- [Explore the material]
a) Using the passage on Commonwealth debt, give short answers to these questions, marked the same way.
(i) About how much debt did the Commonwealth owe on 30 June 2007?
(ii) At what amount was the debt limit first established?
(iii) In what month and year was the debt ceiling abolished?
b) In one to three sentences, explain why the passage on Commonwealth debt calls debt ceilings "somewhat symbolic affairs" and how it says they can still place some limit on borrowing.

- [Quoted passage]
◆ ◆ ◆ ◆
On 30 June 2007, the Commonwealth owed about $58.3 billion in debt. That was a nominal amount that the Federal government kept on issue in order to establish the so-called risk-free rate. By June 2013—a mere 6 years later—that amount had exploded out to $257.4 billion. That is over a four-fold increase in the amount of debt. The federal budget had deteriorated from a nearly $20 billion surplus to a deficit of nearly $50 billion.
In the Labor Party’s defence, their first term of office coincided with the GFC. They justified their fiscal irresponsibility by pointing to their various stimulus packages and the fact that Australia avoided a ‘technical’ recession. The GFC, however, does not explain why government spending ratcheted up, and stayed up, rather than declining when the crisis had clearly passed.
To their credit, the Labor government had also established a debt ceiling. To be clear debt ceilings are somewhat symbolic affairs because they can be increased by the Parliament, but its function is to place some limit on how much is borrowed, if only through reputational damage and publicity if and when the government has to request Parliament to raise the limit.
The debt limit—first established at $75 billion—was quickly raised to $200 billion, $250 billion, and then to $300 billion. Finally, the newly elected Coalition government wanted it raised to $500 billion. By July 2017, Commonwealth debt had reached $492.9 billion—just less than the debt ceiling would have been. Would have been, because the debt ceiling was abolished in December 2013 by the Coalition in cahoots with the Greens. Given that the Greens are not usually noted for their economically responsible views, that should have been a warning to us all as to what was going to happen next.
◆ ◆ ◆ ◆
- [Provided material]
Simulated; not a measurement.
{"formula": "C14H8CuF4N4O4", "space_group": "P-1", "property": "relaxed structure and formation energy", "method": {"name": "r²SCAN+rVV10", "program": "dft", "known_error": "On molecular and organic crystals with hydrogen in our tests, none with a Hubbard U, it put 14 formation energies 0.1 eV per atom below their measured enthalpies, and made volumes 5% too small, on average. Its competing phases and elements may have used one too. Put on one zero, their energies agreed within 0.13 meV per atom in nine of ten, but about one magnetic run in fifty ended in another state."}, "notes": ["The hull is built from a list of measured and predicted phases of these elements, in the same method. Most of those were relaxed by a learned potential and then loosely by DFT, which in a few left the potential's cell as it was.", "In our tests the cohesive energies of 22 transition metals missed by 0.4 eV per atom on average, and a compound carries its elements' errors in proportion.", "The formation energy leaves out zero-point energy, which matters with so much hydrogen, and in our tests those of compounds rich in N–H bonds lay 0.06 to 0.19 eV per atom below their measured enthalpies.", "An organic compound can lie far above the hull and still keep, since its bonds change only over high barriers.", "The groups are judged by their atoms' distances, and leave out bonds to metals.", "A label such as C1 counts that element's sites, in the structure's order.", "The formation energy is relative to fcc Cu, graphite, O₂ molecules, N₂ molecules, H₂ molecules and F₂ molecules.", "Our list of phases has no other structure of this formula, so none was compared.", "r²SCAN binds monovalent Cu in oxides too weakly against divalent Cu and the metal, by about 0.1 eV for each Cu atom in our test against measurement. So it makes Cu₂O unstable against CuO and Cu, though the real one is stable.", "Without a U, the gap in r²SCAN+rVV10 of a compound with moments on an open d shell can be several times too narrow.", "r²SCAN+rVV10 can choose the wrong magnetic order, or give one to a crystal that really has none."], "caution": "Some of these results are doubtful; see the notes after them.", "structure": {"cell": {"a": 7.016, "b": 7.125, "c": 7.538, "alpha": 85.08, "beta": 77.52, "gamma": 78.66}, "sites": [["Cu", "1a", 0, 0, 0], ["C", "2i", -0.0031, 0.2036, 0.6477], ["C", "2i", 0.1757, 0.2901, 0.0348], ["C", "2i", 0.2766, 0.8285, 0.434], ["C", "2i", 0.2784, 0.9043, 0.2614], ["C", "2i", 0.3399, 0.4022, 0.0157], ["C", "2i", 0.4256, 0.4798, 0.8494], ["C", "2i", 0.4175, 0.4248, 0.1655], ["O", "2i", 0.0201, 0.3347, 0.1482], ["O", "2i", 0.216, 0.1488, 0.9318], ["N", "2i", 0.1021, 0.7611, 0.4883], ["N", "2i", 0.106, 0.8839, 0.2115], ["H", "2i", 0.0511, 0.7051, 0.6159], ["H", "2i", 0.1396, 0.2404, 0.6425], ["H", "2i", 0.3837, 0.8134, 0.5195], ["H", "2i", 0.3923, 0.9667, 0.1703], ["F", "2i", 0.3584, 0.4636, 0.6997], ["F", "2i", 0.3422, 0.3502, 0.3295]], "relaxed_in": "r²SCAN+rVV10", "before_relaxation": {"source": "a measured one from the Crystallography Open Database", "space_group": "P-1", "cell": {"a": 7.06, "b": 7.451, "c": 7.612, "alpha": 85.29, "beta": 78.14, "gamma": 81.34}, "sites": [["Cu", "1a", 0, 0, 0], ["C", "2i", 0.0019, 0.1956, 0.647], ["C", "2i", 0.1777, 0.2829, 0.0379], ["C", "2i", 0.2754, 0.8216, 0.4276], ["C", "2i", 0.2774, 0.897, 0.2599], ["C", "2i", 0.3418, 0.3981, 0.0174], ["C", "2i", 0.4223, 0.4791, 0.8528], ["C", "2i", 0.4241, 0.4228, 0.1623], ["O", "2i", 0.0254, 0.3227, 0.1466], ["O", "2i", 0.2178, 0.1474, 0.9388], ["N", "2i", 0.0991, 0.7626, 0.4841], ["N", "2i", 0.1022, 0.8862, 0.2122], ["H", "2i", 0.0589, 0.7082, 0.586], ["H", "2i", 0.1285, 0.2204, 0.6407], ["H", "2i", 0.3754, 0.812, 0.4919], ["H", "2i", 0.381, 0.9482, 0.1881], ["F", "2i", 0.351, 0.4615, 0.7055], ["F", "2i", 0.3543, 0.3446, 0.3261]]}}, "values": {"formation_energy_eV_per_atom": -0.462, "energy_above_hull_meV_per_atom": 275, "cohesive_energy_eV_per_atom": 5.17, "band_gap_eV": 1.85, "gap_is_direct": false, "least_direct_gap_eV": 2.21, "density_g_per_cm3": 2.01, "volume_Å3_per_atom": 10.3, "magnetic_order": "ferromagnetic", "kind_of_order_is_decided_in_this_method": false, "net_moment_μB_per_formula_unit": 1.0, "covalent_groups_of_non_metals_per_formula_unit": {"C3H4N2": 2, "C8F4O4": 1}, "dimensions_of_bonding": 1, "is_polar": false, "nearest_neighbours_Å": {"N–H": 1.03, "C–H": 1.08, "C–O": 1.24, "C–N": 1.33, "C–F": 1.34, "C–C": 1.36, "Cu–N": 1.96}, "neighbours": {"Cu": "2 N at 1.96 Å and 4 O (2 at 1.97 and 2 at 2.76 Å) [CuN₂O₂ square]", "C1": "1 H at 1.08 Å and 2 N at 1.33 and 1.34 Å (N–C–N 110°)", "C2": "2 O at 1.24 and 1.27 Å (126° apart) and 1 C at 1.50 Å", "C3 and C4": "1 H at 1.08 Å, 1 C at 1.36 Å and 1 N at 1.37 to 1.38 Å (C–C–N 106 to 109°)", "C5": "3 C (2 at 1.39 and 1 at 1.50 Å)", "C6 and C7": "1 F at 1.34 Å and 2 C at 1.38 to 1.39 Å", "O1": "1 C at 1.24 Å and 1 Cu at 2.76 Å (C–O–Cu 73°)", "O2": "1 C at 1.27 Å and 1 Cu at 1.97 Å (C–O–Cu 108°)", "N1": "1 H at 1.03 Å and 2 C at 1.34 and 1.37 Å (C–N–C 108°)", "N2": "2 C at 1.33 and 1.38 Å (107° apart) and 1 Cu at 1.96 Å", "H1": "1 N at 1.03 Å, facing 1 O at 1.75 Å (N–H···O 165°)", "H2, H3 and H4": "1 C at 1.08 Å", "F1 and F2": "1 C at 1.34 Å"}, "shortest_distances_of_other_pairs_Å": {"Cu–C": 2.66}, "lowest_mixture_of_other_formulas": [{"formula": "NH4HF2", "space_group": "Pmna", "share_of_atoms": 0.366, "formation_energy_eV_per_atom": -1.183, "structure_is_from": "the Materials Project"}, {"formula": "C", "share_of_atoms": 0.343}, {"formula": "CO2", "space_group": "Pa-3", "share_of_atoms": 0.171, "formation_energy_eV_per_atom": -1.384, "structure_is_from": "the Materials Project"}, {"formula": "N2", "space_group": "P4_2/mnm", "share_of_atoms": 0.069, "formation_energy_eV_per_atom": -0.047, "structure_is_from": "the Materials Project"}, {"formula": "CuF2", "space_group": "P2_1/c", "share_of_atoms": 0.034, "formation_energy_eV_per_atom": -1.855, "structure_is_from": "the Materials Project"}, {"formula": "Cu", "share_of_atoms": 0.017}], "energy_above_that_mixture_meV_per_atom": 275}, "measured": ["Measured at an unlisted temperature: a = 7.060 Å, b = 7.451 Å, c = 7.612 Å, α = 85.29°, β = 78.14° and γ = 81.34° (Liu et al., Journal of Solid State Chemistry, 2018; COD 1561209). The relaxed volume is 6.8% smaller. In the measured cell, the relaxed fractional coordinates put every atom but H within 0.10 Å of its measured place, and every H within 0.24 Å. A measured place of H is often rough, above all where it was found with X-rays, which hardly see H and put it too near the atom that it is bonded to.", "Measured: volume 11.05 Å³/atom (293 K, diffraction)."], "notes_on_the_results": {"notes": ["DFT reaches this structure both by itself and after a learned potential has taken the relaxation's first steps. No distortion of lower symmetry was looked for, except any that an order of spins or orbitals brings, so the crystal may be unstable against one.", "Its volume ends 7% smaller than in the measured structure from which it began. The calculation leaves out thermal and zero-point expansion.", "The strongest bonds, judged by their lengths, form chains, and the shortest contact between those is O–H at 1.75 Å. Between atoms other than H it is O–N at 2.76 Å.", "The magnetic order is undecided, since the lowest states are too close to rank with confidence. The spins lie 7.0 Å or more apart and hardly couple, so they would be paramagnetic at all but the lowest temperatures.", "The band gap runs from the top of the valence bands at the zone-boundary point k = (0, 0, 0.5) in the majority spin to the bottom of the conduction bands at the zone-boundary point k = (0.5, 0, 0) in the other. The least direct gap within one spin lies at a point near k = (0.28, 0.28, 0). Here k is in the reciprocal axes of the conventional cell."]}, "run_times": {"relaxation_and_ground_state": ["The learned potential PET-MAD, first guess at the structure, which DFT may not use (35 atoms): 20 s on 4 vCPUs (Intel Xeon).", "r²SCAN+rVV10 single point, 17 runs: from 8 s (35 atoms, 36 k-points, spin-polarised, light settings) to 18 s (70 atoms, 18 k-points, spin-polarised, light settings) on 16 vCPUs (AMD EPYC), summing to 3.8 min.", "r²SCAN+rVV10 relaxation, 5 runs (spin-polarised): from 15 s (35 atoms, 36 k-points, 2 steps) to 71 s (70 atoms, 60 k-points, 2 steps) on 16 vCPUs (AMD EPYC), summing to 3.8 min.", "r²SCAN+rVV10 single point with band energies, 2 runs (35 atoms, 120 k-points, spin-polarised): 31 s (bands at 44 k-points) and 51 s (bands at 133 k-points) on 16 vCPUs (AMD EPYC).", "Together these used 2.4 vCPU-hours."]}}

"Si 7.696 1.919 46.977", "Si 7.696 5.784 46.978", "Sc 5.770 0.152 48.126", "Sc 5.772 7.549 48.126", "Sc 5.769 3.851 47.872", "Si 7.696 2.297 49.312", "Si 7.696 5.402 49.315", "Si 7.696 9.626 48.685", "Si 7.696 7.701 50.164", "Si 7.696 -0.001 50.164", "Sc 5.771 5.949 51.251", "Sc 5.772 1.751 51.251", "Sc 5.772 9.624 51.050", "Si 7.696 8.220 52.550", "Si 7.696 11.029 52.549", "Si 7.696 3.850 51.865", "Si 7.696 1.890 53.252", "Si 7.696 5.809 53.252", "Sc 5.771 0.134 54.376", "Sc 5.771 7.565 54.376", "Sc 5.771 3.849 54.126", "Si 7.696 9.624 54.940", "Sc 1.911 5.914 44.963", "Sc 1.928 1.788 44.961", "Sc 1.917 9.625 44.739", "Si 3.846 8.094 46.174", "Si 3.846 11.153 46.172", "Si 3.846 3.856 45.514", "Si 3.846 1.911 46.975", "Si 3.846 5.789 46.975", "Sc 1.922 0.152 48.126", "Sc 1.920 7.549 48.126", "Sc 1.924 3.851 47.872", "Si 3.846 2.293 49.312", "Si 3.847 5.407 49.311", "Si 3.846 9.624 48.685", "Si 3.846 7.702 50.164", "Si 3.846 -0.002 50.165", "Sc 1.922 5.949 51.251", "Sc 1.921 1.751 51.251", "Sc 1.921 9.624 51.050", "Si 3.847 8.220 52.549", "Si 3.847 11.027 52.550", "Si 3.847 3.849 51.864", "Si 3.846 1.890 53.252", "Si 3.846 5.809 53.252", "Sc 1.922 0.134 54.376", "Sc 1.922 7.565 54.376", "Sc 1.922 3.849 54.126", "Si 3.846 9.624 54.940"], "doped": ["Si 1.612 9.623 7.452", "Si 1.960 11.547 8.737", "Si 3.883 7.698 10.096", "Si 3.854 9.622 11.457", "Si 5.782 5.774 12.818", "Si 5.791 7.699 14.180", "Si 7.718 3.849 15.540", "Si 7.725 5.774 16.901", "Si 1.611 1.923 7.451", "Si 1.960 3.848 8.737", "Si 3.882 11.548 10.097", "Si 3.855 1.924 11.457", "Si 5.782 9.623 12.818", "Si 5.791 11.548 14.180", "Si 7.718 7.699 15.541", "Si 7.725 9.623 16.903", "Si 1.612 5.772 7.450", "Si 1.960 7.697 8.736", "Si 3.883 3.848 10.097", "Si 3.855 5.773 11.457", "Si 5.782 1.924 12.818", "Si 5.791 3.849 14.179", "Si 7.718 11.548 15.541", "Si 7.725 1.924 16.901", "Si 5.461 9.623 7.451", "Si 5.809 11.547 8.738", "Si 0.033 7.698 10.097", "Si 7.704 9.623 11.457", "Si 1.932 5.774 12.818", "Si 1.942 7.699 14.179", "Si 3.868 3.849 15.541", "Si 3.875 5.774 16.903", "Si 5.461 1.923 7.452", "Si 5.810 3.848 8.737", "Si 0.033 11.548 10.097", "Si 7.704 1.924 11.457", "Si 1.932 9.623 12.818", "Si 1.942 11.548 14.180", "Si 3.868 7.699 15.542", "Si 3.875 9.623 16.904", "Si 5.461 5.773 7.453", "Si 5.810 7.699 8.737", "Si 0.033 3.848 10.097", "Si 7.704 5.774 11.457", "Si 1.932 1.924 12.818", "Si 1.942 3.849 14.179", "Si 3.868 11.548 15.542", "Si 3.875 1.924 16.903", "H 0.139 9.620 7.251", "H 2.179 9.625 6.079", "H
◆ ◆ ◆ ◆
- [Task-by-task answers]
a)
(i) About $58.3 billion
(ii) $75 billion
(iii) December 2013

b) Debt ceilings are somewhat symbolic because the Parliament can increase them. They can still place some limit on borrowing, if only through the reputational damage and publicity that come if and when the government has to request Parliament to raise the limit.